EXERCISE DETAILS:
Using the text on the strong nuclear force and unstable nuclei, which comes before the listing, answer these questions briefly.
1. At about what distance does the strong nuclear force become repulsive?
2. By how much does the nucleon number decrease in alpha decay?
3. Which two things are released when a neutron decays into a proton in beta minus decay?

═══ DOCUMENT TEXT ═══

The strong nuclear force holds protons and neutrons together in the nucleus of an atom.

### Stability of the nucleus

• The nucleus is positively charged because it contains neutrons, which have no charge, and positively charged protons.
• Without the strong nuclear force, the nucleus would break apart because of the electrostatic repulsion between the protons.

### Short range force

• The strong nuclear force is only significant over a very short distance.
• If two protons are separated by more than about 3 fm (3 ×10-15 m), the strong nuclear force is too weak to overcome the electrostatic repulsion.

### Repulsive at very short distances

• We know that nuclei do not collapse into a point.
• So the strong nuclear force must be repulsive at very small distances.
• The distance at which the strong nuclear force becomes repulsive is about 0.5 fm.

### Same for all nucleons

• The strong nuclear force works in exactly the same way for all nucleons.
• Protons and neutrons will feel the same force.

## Unstable Nuclei

Unstable nuclei will often decay via α (alpha) or β- (beta minus) emission.

### α decay

• Alpha decay happens in very large nuclei.
• An alpha particle, made up of two neutrons and two protons, is released.
• The proton number of the atom decreases by two.
• The nucleon number decreases by four (two protons and two neutrons).

### β- decay

• Beta minus decay happens in nuclei which have too many neutrons.
• One neutron will decay into a proton, releasing a beta particle (an electron) and an antineutrino.

═══ EXTRACTED DATA ═══

First-principles data

DFT (r2SCAN) run on ZrNi4Ge2 (space group P42/mnm) finished: real dielectric function ε1(633 nm) = -5.3, ε″(633 nm) = 16
DFT (r2SCAN) run on Ni2Ge (space group P63/mmc) finished: real dielectric function ε1(633 nm) = -1.1, ε″(633 nm) = 14
r2SCAN+rVV10 run on HgGaBr (space group P3m1) finished: real dielectric function ε1(633 nm) = 16, ε″(633 nm) = 4.4
DFT (r2SCAN) run on Ca2Rh2Sn (space group P4/mbm) finished: real dielectric function ε1(633 nm) = 4.0, ε″(633 nm) = 15
DFT (r2SCAN) run on SrCoPdAl5 (space group Imm2) finished: real dielectric function ε1(633 nm) = 0.03, ε″(633 nm) = 16
DFT (r2SCAN) run on Ba3Pt7Cu2 (space group R-3m) finished: real dielectric function ε1(633 nm) = -2.3, ε″(633 nm) = 28
DFT (r2SCAN) run on Mg5Ag5Zn2 (space group R-3m) finished: real dielectric function ε1(633 nm) = -11, ε″(633 nm) = 10
DFT (r2SCAN) run on Sc6Pd5In (space group Immm) finished: real dielectric function ε1(633 nm) = -3.3, ε″(633 nm) = 6.8
DFT (r2SCAN) run on PtAu8 (space group I4/mmm) finished: real dielectric function ε1(633 nm) = -9.6, ε″(633 nm) = 11
DFT (r2SCAN) run on Ca3Pt7Ga2 (space group R-3m) finished: real dielectric function ε1(633 nm) = -5.6, ε″(633 nm) = 21
DFT (r2SCAN) run on CeFe2Ge2 (space group I4/mmm) finished: real dielectric function ε1(633 nm) = 0.03, ε″(633 nm) = 18
DFT (r2SCAN) run on Sc2PdO (space group C2/m) finished: real dielectric function ε1(633 nm) = -1.9, ε″(633 nm) = 9.8
DFT (r2SCAN) run on SrHf2S4 (space group Cmcm) finished: real dielectric function ε1(633 nm) = 5.0, ε″(633 nm) = 4.1
DFT (r2SCAN) run on ScRhAs (space group Pnma) finished: real dielectric function ε1(633 nm) = 6.9, ε″(633 nm) = 17
DFT (r2SCAN) run on Y2PdAu8 (space group Immm) finished: real dielectric function ε1(633 nm) = -0.20, ε″(633 nm) = 17
DFT (r2SCAN) run on Tb2Ni2Zn (space group Immm) finished: real dielectric function ε1(633 nm) = 0.04, ε″(633 nm) = 21
DFT (r2SCAN) run on FrEuF3 (space group Pm-3m) finished: real dielectric function ε1(633 nm) = 3.4, ε″(633 nm) = 0.64
DFT (r2SCAN) run on MgPdPt4As (space group P4/mmm) finished: real dielectric function ε1(633 nm) = 3.5, ε″(633 nm) = 33
DFT (r2SCAN) run on SrRuO3 (space group P63/mmc) finished: real dielectric function ε1(633 nm) = 0.99, ε″(633 nm) = 2.3
DFT (r2SCAN) run on AgTi3Se6 (space group R-3) finished: real dielectric function ε1(633 nm) = 4.1, ε″(633 nm) = 8.6
DFT (r2SCAN) run on CaMg5Pd2 (space group Immm) finished: real dielectric function ε1(633 nm) = -15, ε″(633 nm) = 7.3
DFT (r2SCAN) run on Mg2FeRh4Sn (space group P4/mmm) finished: real dielectric function ε1(633 nm) = 3.7, ε″(633 nm) = 23
DFT (r2SCAN) run on ZrRu2Si2 (space group I4/mmm) finished: real dielectric function ε1(633 nm) = 4.9, ε″(633 nm) = 13
DFT (r2SCAN) run on Y4Ni2Ga5 (space group P2/m) finished: real dielectric function ε1(633 nm) = -6.2, ε″(633 nm) = 15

First-principles data

monoclinic WO3 in P21/c, -0.8% biaxial strain in the (001) plane by PET-OMat-S (machine-learned potential) (remark: doubtful) -> energy relative to the unstrained cell 1.127 meV/atom, mean in-plane stress, positive in tension -1.037 GPa
In12CuAg2Au in Pmm2, No. 25, (100)-plane biaxial strain: +1.6%, cell clamped out of plane by DFT (PBEsol) (remark: doubtful) -> energy relative to the unstrained cell 3.780 meV/atom
Bi3Ba5 in P63/mcm, No. 193, uniaxial strain ε = +1% along [1-100] by DFT (PBEsol) -> energy relative to the unstrained cell 0.724 meV/atom, uniaxial stress, positive in tension 0.480 GPa
Sn4SeTe3 in P4/mmm, No. 123, -4.5% isotropic strain within the (001) plane by r2SCAN meta-GGA -> energy relative to the unstrained cell 61.74 meV/atom, mean in-plane stress, positive in tension -8.074 GPa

| Compound | Symmetry | Case | Method | Remark | Result | experiment |
|---|---|---|---|---|---|---|
| boron nitride (BN) | - | sheet, in-plane strain: +1%, biaxial | PBE | - | theoretical direct band gap 4.571 eV | - |
| MgInAlO4 | Imma | - | PBEsol | - | orientationally averaged effective hole mass (harmonic average) 1.403 m_0 | - |
| SnGe | P6₃mc | - | SevenNet-l3i5 (machine-learned potential) | - | Hill shear modulus 16.59 GPa; polycrystalline Young's modulus (Hill) 45.26 GPa; relative total energy (Pmma phase taken as zero) -19.80 meV/atom; ν_VRH 0.364; calculated Vickers hardness (empirical relation) 2.505 GPa; polycrystalline P-wave velocity 3.777 km/s | - |
| defect chalcopyrite zinc gallium selenide | - | - | LDA | - | average volume per atom 22.8 Å^3/atom | - |
| Ba2CaIrO6 | Fm-3m | - | PW91 | not the ground state; doubtful | N(E) within ~0.2 eV of EF 0.269 states/eV per atom; spin polarization around the Fermi energy 27.69 % | - |
| HfWCN | R3m | - | r2SCAN | - | a-axis length 3.153 Å; c-axis length 15.44 Å; crystal density 14.55 g/cm³; mean nearest-neighbour distance 2.195 Å | - |
| Co₄InTl | P-6m2 | - | LDA | - | average volume per atom 13.3 Å^3/atom | - |
| InGaSe₃ | R-3 | - | BLYP | - | average volume per atom 26.9 Å^3/atom | - |
| NbTi₂ReS₈ | P3m1 | - | PBE+D3(BJ) | - | formation energy per atom -1.03 eV/atom | - |
| beta-silicon nitride | - | under uniaxial strain of +3.6% in the [1-100] direction | revPBE | - | average ε∞ 4.297; long-wavelength refractive index n∞ averaged over polarisation directions 2.073 | unstrained Si3N4 (P63/m): electronic permittivity 4; unstrained Si3N4 (β, P63/m): refractive index 2.05 (at 589 nm, least principal value) |
| Zr2CSn MAX phase | P63/mmc | +0.75% biaxial strain in the (0001) plane | r2SCAN | - | out-of-plane strain normal to (0001) -0.499 % | - |
| TaNbP₂ | Pc | ε_biax = -1.5% in the (001) plane | SevenNet-0 (machine-learned potential) | - | average volume per atom 15.9 Å^3/atom | - |
| chromium tantalate (CrTaO₄) | I4₁md | ε_biax = +1.6% in the (110) plane | vdW-DF-C09 | - | magnetic moment per atom 0.50 Bohr magnetons per atom | - |
| MoTaSi2 | Pmm2 | at 2.5 GPa | optB88-vdW | - | N(E) within ~0.4 eV of EF 0.566 states/eV per atom | - |
| TiNbSi₂ | R-3m | - | PBEsol | - | N(E) within ~0.2 eV of EF 0.589 states/eV per atom; avg. Fermi velocity vF 3.587 10⁵ m/s; unscreened plasma energy averaged over polarisation directions 3.742 eV; intraband plasma energy for polarisation parallel to the basal plane 4.023 eV; ωp ∥ c 3.104 eV; ρ × λ (directional average) 13.80 10⁻¹⁶ Ω m² | - |
| CsRb₂V₃O₆ | P1 | - | r2SCAN | - | largest atomic spin magnetic moment 1.730 Bohr magnetons | - |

First-principles data

compound  space group  method  transverse wave speed cT in a polycrystalline solid [km s⁻¹]  Debye temperature from elastic constants [K]
CaMnSiCO6  R3  PET-OMat-S (machine-learned potential)  2.891  416.6
CuHg2GaTe3S  P1  PET-OMat-S (machine-learned potential)  1.659  178.6
Ba2VO4  I4/mmm  PBEsol  2.953  403.3
Cs2MgI3Br  Immm  PET-OMAD-S (machine-learned potential)  1.135  109.3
[PBEsol] ScZn₂Te₃F (P6̄m2, no. 187): atomic volume = 20.6 Å³/atom
[HSE06@PBE] ZrGe₃O₈ (C222, no. 21), (001) biaxial strain, ε_∥ = +1%, ε_⊥ = 0: calculated lowest direct band-gap energy E_dir = 3.758 eV
[PBE+D3(BJ)] beta-BiI: m_e* = 0.15 m_e [lab value: electron mass 0.15 m_e (2.6e+18 carriers per cm³, in the basal plane, Shubnikov-de Haas cyclotron mass)]
[r²SCAN] HfTiSe₂Te₂, ultrathin sheet (remark: doubtful): electronic DOS in a window of about ±0.2 eV centered on the Fermi energy = 0.225 states/eV per atom
[SevenNet-0 (machine-learned potential)] Bi₂Sc₄InGaN₈ (Cmmm, no. 65): Hill shear modulus = 84.40 GPa, Hill Young's modulus E_H = 219.6 GPa
[LDA] SnPtSe₄, ultrathin sheet: E_vac − E_VBM = 5.71 eV
[r²SCAN] TiO₂-II (Pbcn, no. 60), ε_[001] = -0.5%, uniaxial: energy relative to the unstrained structure = 0.217 meV atom⁻¹, uniaxial stress σ (positive in tension) = -1.400 GPa
[PET-OMat-S (machine-learned potential)] Ir₄GeSi (P6̄m2, no. 187): minimum optical phonon frequency ω_min at the Γ point (imaginary modes negative) = -117.2 cm-1
[MACE-MPA-0 (machine-learned potential)] AgTiCo₆C₂ (P4/mmm, no. 123): elastic constant C44 = 68.40 GPa
[PBE+D4] RbF (Fm3̄m, no. 225): Hill shear modulus = 13.71 GPa, Hill Young's modulus E_H = 35.08 GPa, elastic constant C11 = 54.57 GPa, elastic constant C12 = 12.37 GPa, elastic constant C44 = 10.21 GPa [lab value: shear modulus 12.7 GPa, Young's modulus 33.35 GPa (NaCl structure, polycrystal, 298 K, Voigt-Reuss-Hill average of single-crystal constants, from single-crystal elastic constants), C11 55.25 GPa (300 K), C12 14 GPa (NaCl type, single crystal, 298 K), C44 9.1 GPa (rock salt, single crystal)]
[r²SCAN+D4] trigonal Se (remark: doubtful: it relaxed to a cell whose proportions differ from the given one's by over 8%): atomic volume = 27.3 Å³/atom [lab value: volume 26.10 Å³/atom (diffraction)]
[PBEsol] wurtzite CuCl (P6₃mc, no. 186): incompressibility = 62 GPa [lab value: CuCl (F-43m): bulk modulus 38.1 GPa (powder, high-pressure neutron diffraction)]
Calculated properties

interstitial H near the interface of pseudomorphic Si on Si0.75Ge0.25(001), 8.2 Å into the Si0.75Ge0.25 from interface 1, bonded to 2 Si at charge +1, bonded to 1 Si at charge -1 by HSE06 (remark: one site in one model; a metastable level; this method missed its lab check) -> E(+1/0) − EV, with EV of Si₀.₇₅Ge₀.₂₅ 0.75 eV, energy from the +1/0 defect transition level up to the Si₀.₇₅Ge₀.₂₅ CBM 0.25 eV, Fermi energy relative to the Si VBM at which charge states +1 and 0 are equally stable 0.92 eV, (+1/0) charge transition level below the CBM of Si 0.06 eV, E(0/-1) − EV, with EV of Si₀.₇₅Ge₀.₂₅ 0.30 eV, energy from the 0/-1 defect transition level up to the Si₀.₇₅Ge₀.₂₅ CBM 0.71 eV
a Si dangling bond (backed by two Ge and one Si) with added S near the interface of HfO2/SiO2 on Si0.75Ge0.25(001) strained to Si, 0.6 Å into the Si0.75Ge0.25 from interface 4, the lower (001) face of Si0.75Ge0.25 against SiO2 by r²SCAN (remark: one site in one model; one charge is only metastable; a lower structure may be missing; the passivant also bonds to other atoms; the same calculation in HSE06 missed its lab check) -> E(+1/0) − EV, with EV of Si₀.₇₅Ge₀.₂₅ -0.13 eV, E(+1/-1) − EV, with EV of Si₀.₇₅Ge₀.₂₅ -0.34 eV, E(0/-1) − EV, with EV of Si₀.₇₅Ge₀.₂₅ -0.55 eV
O vacancy with added F near the interface of SiO2 on Si0.75Ge0.25(001) strained to Si, 1.8 Å into the amorphous SiO2 from interface 1 by HSE06 (remark: one site in one model; this method missed its lab check) -> E(0/-1) − EV, with EV of Si₀.₇₅Ge₀.₂₅ 0.76 eV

First-principles data

When K2NaNbO4 in I-4 is calculated with r2SCAN meta-GGA, the heat of formation is -2.38 eV per atom. When LaSc4Pd5 in No. 123 is calculated with r2SCAN meta-GGA, the heat of formation is -0.88 eV per atom. When ordered Cs0.625Rb0.375Cl in No. 166 is calculated with r2SCAN+rVV10, the heat of formation is -2.29 eV per atom. When Ca2IrPtAl4 in No. 38 is calculated with r2SCAN meta-GGA, the heat of formation is -0.85 eV per atom. When Sr2PtSn2 in C2/m is calculated with r2SCAN meta-GGA, the heat of formation is -0.86 eV per atom. We ran r2SCAN meta-GGA on Sc2Rh5SnGe2 in No. 127 and found that its heat of formation is -0.82 eV per atom. When CaLaPS in No. 160 is calculated with r2SCAN+rVV10, the heat of formation is -2.08 eV per atom. We ran r2SCAN meta-GGA on Li2Hg2TeO6 in No. 12 and found that its heat of formation is -1.19 eV per atom. We ran r2SCAN meta-GGA on CaHf(AsO4)2 in No. 119 and found that its heat of formation is -2.38 eV per atom. When Sc3US6 in P21/m is calculated with r2SCAN meta-GGA, the heat of formation is -2.13 eV per atom. We ran r2SCAN+U on Ba2Mn(BO3)2 in C2/m and found that its heat of formation is -2.90 eV per atom. When Cs3KSb2O5 in Cm is calculated with r2SCAN+rVV10, the heat of formation is -1.69 eV per atom. We ran r2SCAN meta-GGA on Eu2Zn2As3 in No. 12 and found that its heat of formation is -0.98 eV per atom. When C2H4CdIN5 in No. 14 is calculated with r2SCAN+rVV10, the heat of formation is -0.21 eV per atom. We ran r2SCAN meta-GGA on ZnScInS3 in No. 63 and found that its heat of formation is -1.27 eV per atom. When Zr6FeGa2 in P-62m is calculated with r2SCAN meta-GGA, the heat of formation is -0.35 eV per atom. When Sc6Ru5Ag in No. 71 is calculated with r2SCAN meta-GGA, the heat of formation is -0.56 eV per atom. We ran r2SCAN+rVV10 on KCdSnBr5 in C2/c and found that its heat of formation is -1.14 eV per atom. When Na3Tl3PbCl8 in No. 166 is calculated with r2SCAN+rVV10, the heat of formation is -1.59 eV per atom. When Y12Ni5Al in No. 71 is calculated with r2SCAN meta-GGA, the heat of formation is -0.28 eV per atom. We ran r2SCAN meta-GGA on Sc8AlC4 in No. 87 and found that its heat of formation is -0.54 eV per atom. When KHgMn2Cl8 in No. 2 is calculated with r2SCAN+U+rVV10, the heat of formation is -1.32 eV per atom. We ran r2SCAN meta-GGA on Ca6ZnAl in No. 139 and found that its heat of formation is -0.12 eV per atom. When Cu3Zn2 in No. 43 is calculated with r2SCAN meta-GGA, the heat of formation is -0.08 eV per atom.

{"formula": "bixbyite Y2O3", "case": "Ta_{Y} (site 1 of 2), on 1 of 16 sublattice sites", "xc": "PBEsol", "remark": "doubtful: the cell isn't fully relaxed", "total magnetization of the cell [Bohr magnetons]": 0.593, "maximum local spin moment [Bohr magnetons]": 0.386}
{"formula": "Ga5N2As2Sb", "sg": "Cm", "xc": "PET-OMAD-S (machine-learned potential)", "heat of formation [eV atom⁻¹]": -0.1}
Calculated properties

Ag2As2Ba (I4/mmm) by AM05 => mean density of states in a window of roughly ±0.4 eV centred on E_F 0.337 states/eV per atom
Sr2CuO2Br2 (I4/mmm) by r2SCAN+D3(BJ) => mean density of states in a window of roughly ±0.4 eV centred on E_F 0.123 states/eV per atom
TaNbCN (Pm) by DFT (PBE) => mean density of states in a window of roughly ±0.4 eV centred on E_F 0.500 states/eV per atom
FeCo2Ni (Pmm2) by TPSS => mean density of states in a window of roughly ±0.4 eV centred on E_F 1.006 states/eV per atom, electron spin polarization in an energy window around E_F -50.28 %, maximum site-projected spin moment 2.462 μ_B
Ta2W3Ge2Si8 (Fmm2), Bi substituting for Ge, 25% Bi by WC => mean density of states in a window of roughly ±0.4 eV centred on E_F 0.258 states/eV per atom
NbS4Se2TaW (Cm) by PBE+D3(BJ) (remark: doubtful: the average over energy may be far from the value at the Fermi level itself, and can even change the other way) => mean density of states in a window of roughly ±0.4 eV centred on E_F 0.404 states/eV per atom
MoNbS4 (P-3m1), As substitutional on S (site 2 of 4), 12.5% As-doped by SCAN => mean density of states in a window of roughly ±0.4 eV centred on E_F 0.329 states/eV per atom
pyrite-type palladium diarsenide, neutral O at an interstitial site, 24-site supercell by DFT (r2SCAN) => mean density of states in a window of roughly ±0.4 eV centred on E_F 0.216 states/eV per atom
molybdenum mononitride (P63/mmc), neutral B at an interstitial site, 32-site supercell by DFT (r2SCAN) => mean density of states in a window of roughly ±0.4 eV centred on E_F 0.347 states/eV per atom
S4VW (P-6m2) by PBE+D3(BJ) => mean density of states in a window of roughly ±0.4 eV centred on E_F 0.283 states/eV per atom, electron spin polarization in an energy window around E_F -19.76 %, maximum site-projected spin moment 0.734 μ_B
C4LaNi2Y (Pmm2), neutral Y-site vacancy, 32-site supercell by DFT (r2SCAN) => mean density of states in a window of roughly ±0.4 eV centred on E_F 0.298 states/eV per atom
BaPtSb (P-6m2), neutral Sb-site vacancy, 24-site supercell by LAK => mean density of states in a window of roughly ±0.4 eV centred on E_F 0.507 states/eV per atom
HfSi4Ta (C2/m) by optB88-vdW => mean density of states in a window of roughly ±0.4 eV centred on E_F 0.386 states/eV per atom
BaSn5 (P6/mmm), Ge substitutional on Sn (4-fold site), 20% Ge-doped by DFT (PBEsol) => mean density of states in a window of roughly ±0.4 eV centred on E_F 0.470 states/eV per atom
NbS2Te2W (P-6m2), neutral native Te interstitial, 24-site supercell by DFT-LDA => mean density of states in a window of roughly ±0.4 eV centred on E_F 0.427 states/eV per atom
MoPt2Si3 (Pmc21), Al substitutional on Si (next to 1 Mo, 5 Pt and 2 Si), 1 out of 12 by r2SCAN+SOC => mean density of states in a window of roughly ±0.4 eV centred on E_F 0.186 states/eV per atom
Calculated properties

Within DFT-HSE06, an isolated sheet of Ge4SSe3 (P21/m) (1 ML) is found to have an effective mass of electrons of 0.18 m₀.
YScN2 (yttrium scandium nitride) (Pmmm) was studied in HSEsol (remark: doubtful), where its effective mass of electrons equals 0.23 m₀.
Within rVV10, an isolated sheet of InSb3S6 (P21/m) (2 layers thick) (remark: doubtful: the cells may differ in a second way, such as a distortion that only some of them made, so their differences needn't come from the stated change) is found to have an effective mass of electrons of 0.39 m₀.
A sheet of H3CdSI3 (P1) (1 layer) was studied in GAM, where its effective mass of electrons equals 0.42 m₀.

═══

TASK SOLUTION:
1. About 0.5 fm.
2. By four.
3. A beta particle (an electron) and an antineutrino.